The apartment with the best back story at 740 Park has changed hands, according to the real estate mavens at The Real Deal. Developer Will Zeckendorf, who bought it in 2011 for $27 million, has now sold it to LBO kingpin Peter May and his wife Leni for $29.5 million, hopefully breaking even.
The flat was originally occupied by a prominent lawyer and Appeals Court justice, Clarence J. Shearn, whose wife Dorothea, a complex and riveting character, was the neighbor-from-hell to John D. Rockefeller, Jr., who lived beneath her. Then, the 17th floor simplex (shown in a 1930s photograph) became a shuttlecock after Dorothea was forced out of the building, with Rockefeller, “Big Bill” Zeckendorf, Will’s grandfather and a real estate legend himself, and Chrysler heiress Thelma Foy, all vying for it.
Will Zeckendorf, a major character in my subsequent book, House of Outrageous Fortune, about his equally iconic 15 Central Park West, has consistently denied that his grandfather’s failure to enter the hallowed 740 was part of his motivation for buying it.

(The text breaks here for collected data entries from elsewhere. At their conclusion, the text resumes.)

DFT results

Within HSE06@PBE, a (0001)-oriented surface of β-Si3N4 (thickness t = 7.2 Å) is found to have a calculated E_g of 3.3 eV. Experiment gives bulk Si3N4 (amorphous) a band gap of 5.0 eV (298 K).
Within PET-OMAD-S (machine-learned potential), P substituting for As (site 2 of 6) in In2GaAs3 [P3m1] (1 in 18) is found to have a substitution energy of -0.1 eV.
Within GFN1-xTB (tight binding), a neutral copper interstitial defect (Cu_i) in ordered Ge0.5Si0.5C [R3m, #160] (supercell of 28 atoms) is found to have a calculated width of the largest electronic gap close to E_F of 0.541 eV and a calculated electronic gap between occupied and empty levels of 0.000 eV.
Within GGA-PBEsol, Cd substituting for In (site 2 of 2) in bixbyite In2O3 [Ia-3] (1 in 16) is found to have a substitution energy of 3.0 eV.
An ultrathin sheet of InGaNSb [Cm, #8] (1 ML) was studied in r²SCAN+rVV10+SOC (remark: doubtful), where its mean density of states in a window of roughly ±0.2 eV centred on E_F equals 0.182 states/eV per atom.
Within r²SCAN, a neutral missing oxygen atom (v_O) (site 8 of 8) in Cd3Al2SnO8 [Cm, #8] (28-site supercell, all Δμ = 0 relative to the elemental phases) (remark: doubtful: it includes the strain energy of another functional's geometry) is found to have a formation energy E_f of 2.4 eV.
Within GGA-PBEsol, the (010) surface of AlBN2 [Pmc21] (15.0 Å film) is found to have a VBM depth below vacuum of 5.3 eV.
Within LDA, an ultrathin sheet of WTeSe [Pm, #6] (layer count 3) (remark: doubtful) is found to have a vacuum work function of 4.9 eV.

DFT results

- CdHgZnTe3 (space group P3m1), Cu substituting for Cd (site 2 of 2), 1 in 8: r²SCAN cell parameter a 4.506 Å, c-axis length 22.19 Å, average distance from the impurity site to the 4 nearest atoms 2.595 Å, ΔV/V (per-atom volumes) -1.579 %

So it’s doubly curious that buyer May, partners in Trian, which owns companies like Snapple and Arby’s, finds himself in a similar so-there position. In 1972, his Trian partner, Nelson Peltz, was rejected when he tried to buy a home in the notoriously picky co-op (it went instead to conglomerateur David Mahoney and his wife Hillie Mahoney). And hat’s just a footnote to a saga so strange, I sometimes felt I could have written an entire book just about the Shearn and Rockefeller apartments. You can read all about this in 740 Park.
UPDATE: Nancy Ruhling at Mansion Global has covered the sale, too.